An enrolled member of the Navajo Nation, Whitehorse joining White Cube makes her one of the few Indigenous artists to have representation with an international blue-chip gallery.

Whitehorse is best known for dreamy, ethereal semi-abstract paintings that often feature light oil washes in gradients of just a few shades of color—blues, greens, oranges, reds, for example—that are filled with marks of flora and fauna. Whitehorse has described these works as landscapes, indebted to the Navajo philosophy of Hózhó, reflecting “a harmonious balance between humanity, beauty and nature,” according to a release.

An abstract landscape by Emmi Whitehorse in mostly blue shades.

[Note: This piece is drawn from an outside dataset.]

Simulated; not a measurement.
{"formula": "InSiTe3", "space_group": "C2/m", "property": "point defect", "of": {"defect": "I on Te's site", "site": ["Te", "4i", 0.2461, 0, 0.2591]}, "method": {"name": "HSE06 supercell at one k-point, with the atoms held where r²SCAN+rVV10 left them after a search in PBEsol, and corrected for its size", "program": "VASP 6.6.1, with our DFT code for the band gap and the permittivities, and pydefect 0.10.1 for the correction"}, "notes": ["Charges from +1 to −1 were calculated, in a supercell of 50 atoms whose images lie 11.9 Å apart. There, at one mean-value k-point, away from Γ, VASP relaxed eleven defect structures with PBEsol, and then, with r²SCAN+rVV10, the best at each charge that the defect held. A relaxation stops, often at its first step in the second functional, once it is predicted to gain under 4 meV more in the first or 8 meV in the second, and that gain is counted. One that runs out of steps may have up to 50 meV left. The size correction (after Kumagai and Oba) uses a static permittivity of 8 to 20 by axis. Of two sites it is on the one that is lowest at a charge of +1, by 0.00 eV in PBEsol. Its other charges were started only there, and on another site its levels may differ.", "Only the nearest neighbours are listed, so longer bonds may be left out.", "A shallow level's depth isn't the hybrid's own, since the model takes its mass and permittivity from the study in r²SCAN.", "The remaining notes are on the crystal's structure and ground state.", "Without spin–orbit coupling, a narrow gap in r²SCAN+rVV10 of a compound of Sb, Te, Hg or Tl can be too wide as well as too narrow.", "With spin–orbit coupling a gap in r²SCAN+rVV10 is usually too narrow, so it needn't be nearer the real one than the gap without."], "caution": "Some of these results are doubtful; see the notes after them.", "structure": {"cell": {"a": 7.067, "b": 12.245, "c": 7.675, "beta": 107.58}, "sites": [["In", "4g", 0, 0.1669, 0], ["Si", "4i", 0.4477, 0, 0.8418], ["Te", "4i", 0.2461, 0, 0.2591], ["Te", "8j", 0.2449, 0.1696, 0.7413]], "relaxed_in": "r²SCAN+rVV10", "starting_structure": "a calculated one from the Alexandria database"}, "values": {"host_band_gap_eV": 1.1, "stable_charges": [1, 0], "further_charges_may_be_stable": true, "transition_levels": [{"charges": "+1/0", "above_valence_band_eV": 1.07, "below_conduction_band_eV": 0.03, "kind": "shallow donor"}]}, "ground_state": {"method": "r²SCAN+rVV10", "program": "our DFT code", "energy_above_hull_meV_per_atom": 0, "magnetic_order": "none"}, "notes_on_the_results": {"notes": ["VASP then ran HSE06 on two of the defect's structures and on the perfect cell, with the atoms held. Those are the states that were stable in r²SCAN or might become so, and the hybrid hasn't tested any other charge. The valence-band top is the perfect cell's highest level, moved by r²SCAN's step from its k-point to the true top, and the gap of 1.1 eV is HSE06's by our DFT code. These values leave out spin–orbit coupling, which narrows the ground state's gap by 0.14 eV.", "As the Fermi level rises through the gap, the defect's charge goes from +1 to 0. (+1/0) is shallow: no deeper state of its electron was found, and a hydrogen-like model with a calculated band mass of 0.45 free-electron masses binds it by roughly 0.029 eV. No negative state was found to be stable in the gap.", "Counting from the valence-band top, the study from r²SCAN+rVV10's energies, in the same gap, has (+1/0) shallow, about 0.029 eV from the conduction-band bottom by a hydrogen-like model.", "At a charge of +1, it has 1 Si at 2.51 Å, where Te had 1 Si at 2.51 Å and 2 In at 3.01 Å (of which 2 In are now 3.47 Å away).", "In HSE06 some of the charge is in a band at a charge of 0, so that state is left out.", "At a charge of −1 the extra electrons spread widely from each of the search's usual starting structures that settled in PBEsol, whose conduction band lies too low. So four distorted starting structures were relaxed again at a k-point where that band lies 0.24 eV higher. None gave a settled structure with those electrons localised in the gap. A DX centre isn't ruled out.", "These further numbers aren't settled. A state at a charge of 0 isn't counted, since some of the charge is in a band. If it is counted, then by HSE06's own states, at +1 and 0, (+1/0) lies 0.02 eV inside the conduction band. The energy of so spread an electron depends on the cell. At its one k-point, the perfect crystal's lowest empty level lies 0.16 eV above the conduction-band bottom, and the electron gains up to 0.08 eV by exchange with itself."], "on_the_method": {"known_error": "Twenty donors' levels were 0.13 eV from measured ones on average, but the eight deeper than 0.1 eV were 0.3 off and the worst 1.2."}}, "run_times": {"this_property": ["Our DFT code, r²SCAN single point, 2 runs (10 atoms): 6 s (30 k-points) and 16 s (135 k-points) on 4 vCPUs (AMD EPYC).", "Our DFT code, r²SCAN single point with band energies (10 atoms, 80 k-points, bands at 131 k-points): 10 s on 16 vCPUs (AMD EPYC).", "Our DFT code, r²SCAN single point with band energies, 2 runs (10 atoms, 80 k-points): 12 s (bands at 35 k-points) and 12 s (bands at 30 k-points) on 4 vCPUs (AMD EPYC).", "Our DFT code, HSE06 single point with band energies (10 atoms, 48 k-points, bands at 5 k-points): 2.3 min on 16 vCPUs (AMD EPYC).", "Our DFT code, r²SCAN single point with band energies (10 atoms, 4×4×4 k-mesh, bands at 4 k-points): 12 s on 4 vCPUs (AMD EPYC).", "Our DFT code, r²SCAN DFPT Γ-point phonons, permittivity and Born charges with their ground state (10 atoms, 80 k-points, 7×7×7 k-mesh for the density and further k-points of its own for the field's response): 2.3 min on 16 vCPUs (AMD EPYC).", "pydefect, finite-size charge corrections, 11 runs: 2 to 4 s each on 4 vCPUs (AMD EPYC), summing to 24 s.", "Its runs, timed or not, include those on the perfect crystal, and the semilocal search for the defect's structures."]}}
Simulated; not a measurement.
{"formula": "FrS2AtO8", "space_group": "C2/m", "property": "relaxed structure and formation energy", "method": {"name": "r²SCAN", "program": "our DFT code", "known_error": "On oxides and halides in our tests, it missed measured formation enthalpies by 0.07 eV per atom and volumes by 1% on average."}, "notes": ["The values with spin–orbit coupling rest on a further run, with no atom moved. All the others leave it out. In our tests on six compounds, our DFT code and VASP differed by 0.01 eV per atom on average in the coupling's effect on the formation energy.", "The hull is built from a list of measured and predicted phases of these elements, in the same method. Most of those were relaxed by a learned potential and then loosely by DFT, which in a few left the potential's cell as it was.", "A label such as O1 counts that element's sites, in the structure's order.", "Our list of phases has no other structure of this formula, so none was compared.", "Nearly all the compounds of At and Fr from which the hull is built are copies of like elements' compounds, so a missing competing phase is likelier than usual.", "Spin–orbit coupling, left out unless a result names it, is strong in At. In our r²SCAN tests it raised four astatides' formation energies by 0.2 eV per At atom, lowered KAtF₄'s by as much, and narrowed the astatides' gaps by up to 0.9 eV.", "Astatine and francium have no stable isotopes, so this crystal is radioactive.", "The gap in r²SCAN is typically 20 to 30% too narrow, by our tests."], "structure": {"cell": {"a": 10.066, "b": 5.345, "c": 9.52, "beta": 112.4}, "sites": [["Fr", "2a", 0, 0, 0], ["S", "4i", 0.4049, 0, 0.2666], ["At", "2c", 0, 0, 0.5], ["O", "4i", 0.2915, 0, 0.3237], ["O", "4i", 0.3627, 0, 0.1033], ["O", "8j", 0.0056, 0.2753, 0.3287]], "relaxed_in": "r²SCAN", "before_relaxation": {"source": "a guess, made by putting other elements into another crystal's structure, with its cell estimated from like compounds, by learned potentials and a fit to DFT's volumes", "space_group": "C2/m", "cell": {"a": 10.729, "b": 5.255, "c": 9.58, "beta": 116.27}, "sites": [["Fr", "2a", 0, 0, 0], ["S", "4i", 0.4039, 0, 0.2509], ["At", "2c", 0, 0, 0.5], ["O", "4i", 0.2973, 0, 0.3047], ["O", "4i", 0.36, 0, 0.0841], ["O", "8j", 0.0016, 0.2679, 0.317]]}}, "values": {"formation_energy_eV_per_atom": -1.338, "energy_above_hull_meV_per_atom": 0, "band_gap_eV": 3.01, "gap_is_direct": false, "least_direct_gap_eV": 3.21, "density_g_per_cm3": 4.38, "volume_Å3_per_atom": 19.73, "magnetic_order": "none", "formation_energy_with_spin_orbit_eV_per_atom": -1.356, "band_gap_with_spin_orbit_eV": 3.01, "least_direct_gap_with_spin_orbit_eV": 3.2, "dimensions_of_bonding": 3, "is_polar": false, "nearest_neighbours_Å": {"S–O": 1.44, "At–O": 2.21, "Fr–O": 3.32}, "neighbours": {"Fr": "12 O at 3.32 to 3.44 Å", "S": "4 O (1 at 1.44, 1 at 1.45 and 2 at 1.54 Å)", "At": "4 O at 2.21 Å", "O1": "1 S at 1.44 Å and 1 Fr at 3.35 Å", "O2": "1 S at 1.45 Å and 3 Fr (2 at 3.32 and 1 at 3.40 Å)", "O3": "1 S at 1.54 Å, 1 At at 2.21 Å (S–O–At 127°) and 1 Fr at 3.44 Å"}, "lowest_mixture_of_other_formulas": [{"formula": "Fr2S2O7", "space_group": "P-1", "share_of_atoms": 0.458, "formation_energy_eV_per_atom": -1.777, "structure_is_by_analogy": true}, {"formula": "S4At2O15", "space_group": "P1", "share_of_atoms": 0.292, "formation_energy_eV_per_atom": -1.031, "structure_is_by_analogy": true}, {"formula": "SAt2O6", "space_group": "C2/c", "share_of_atoms": 0.25, "formation_energy_eV_per_atom": -0.769, "structure_is_by_analogy": true}], "energy_above_that_mixture_meV_per_atom": -31}, "notes_on_the_results": {"notes": ["DFT reaches this structure both by itself and after a learned potential has taken the relaxation's first steps. No distortion of lower symmetry was looked for, except any that an order of spins or orbitals brings, so the crystal may be unstable against one.", "Through its 4 O, S shares corners with 2 At. Through its 4 O, At shares corners with 4 S. That count leaves out Fr.", "The formation energy is relative to bcc Fr (a calculated form, as the solid has never been made), orthorhombic S₈, solid At₂ (a calculated form, as the solid has never been made) and O₂ molecules.", "The relaxed crystal is itself among the listed phases, one built by analogy with a form of CsS₂IO₈.", "No moments survive from a start with parallel spins.", "The band gap is indirect, from a point near k = (0, 0.58, 0) to the zone-boundary point k = (0, 0, 0.5). The least direct gap lies at a point near k = (0.04, 0.51, −0.03). Here k is in the reciprocal axes of the conventional cell."]}, "run_times": {"relaxation_and_ground_state": ["The learned potential PET-MAD, first guess at the structure, which DFT may not use (12 atoms): 14 s on 4 vCPUs (Intel Xeon).", "Our DFT code, r²SCAN single point, 4 runs (12 atoms): from 19 s (24 k-points) to 53 s (60 k-points, spin-polarised) on 4 vCPUs, summing to 2.4 min.", "Our DFT code, r²SCAN relaxation, 2 runs (12 atoms, 50 k-points): 42 s (20 steps) and 73 s (21 steps) on 16 vCPUs.", "Our DFT code, r²SCAN relaxation (12 atoms, 24 k-points, 7 steps): 47 s on 4 vCPUs (Intel Xeon).", "Our DFT code, r²SCAN single point with band energies (12 atoms, 50 k-points, bands at 99 k-points): 7 s on 16 vCPUs (AMD EPYC).", "Our DFT code, r²SCAN single point with band energies (12 atoms, 50 k-points, bands at 47 k-points): 44 s on 4 vCPUs (Intel Xeon).", "Our DFT code, r²SCAN+SOC single point with band energies (12 atoms, 24 k-points, bands at 13 k-points): 32 s on 16 vCPUs (Intel Xeon).", "Together these used 58 vCPU-minutes."]}}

Emmi Whitehorse, Shallows, 2025.

Art: ©Emmi Whitehorse; Photo: Ollie Hammick/©White Cube/Courtesy the artist, White Cube, and Garth Greenan Gallery

Whitehorse was born in 1957 in Crown Point, New Mexico, and received her bachelor’s in painting in 1980 and her master’s in printing in 1982, both from the University of New Mexico, Albuquerque. During her time as a student, she cofounded, with late artist Jaune Quick-to-See Smith (citizen of the Confederated Salish and Kootenai Nation), the Grey Canyon Group, a collective of Native American artists whose work aimed to challenge stereotypes of Indigenous people through their art.

Whitehorse has exhibited consistently throughout her career, though her biggest showcase to date came in 2024 when she was included in the main exhibition of that year’s Venice Biennale, “Stranieri Ovunque – Foreigners Everywhere,” curated by Adriano Pedrosa. Her work has also been included in major traveling group exhibitions, such as “The Land Carries Our Ancestors: Contemporary Art by Native Americans” (2023–24) at the National Gallery of Art (NGA) in Washington, D.C., and “Hearts of Our People” (2019) at the Minneapolis Institute of Art.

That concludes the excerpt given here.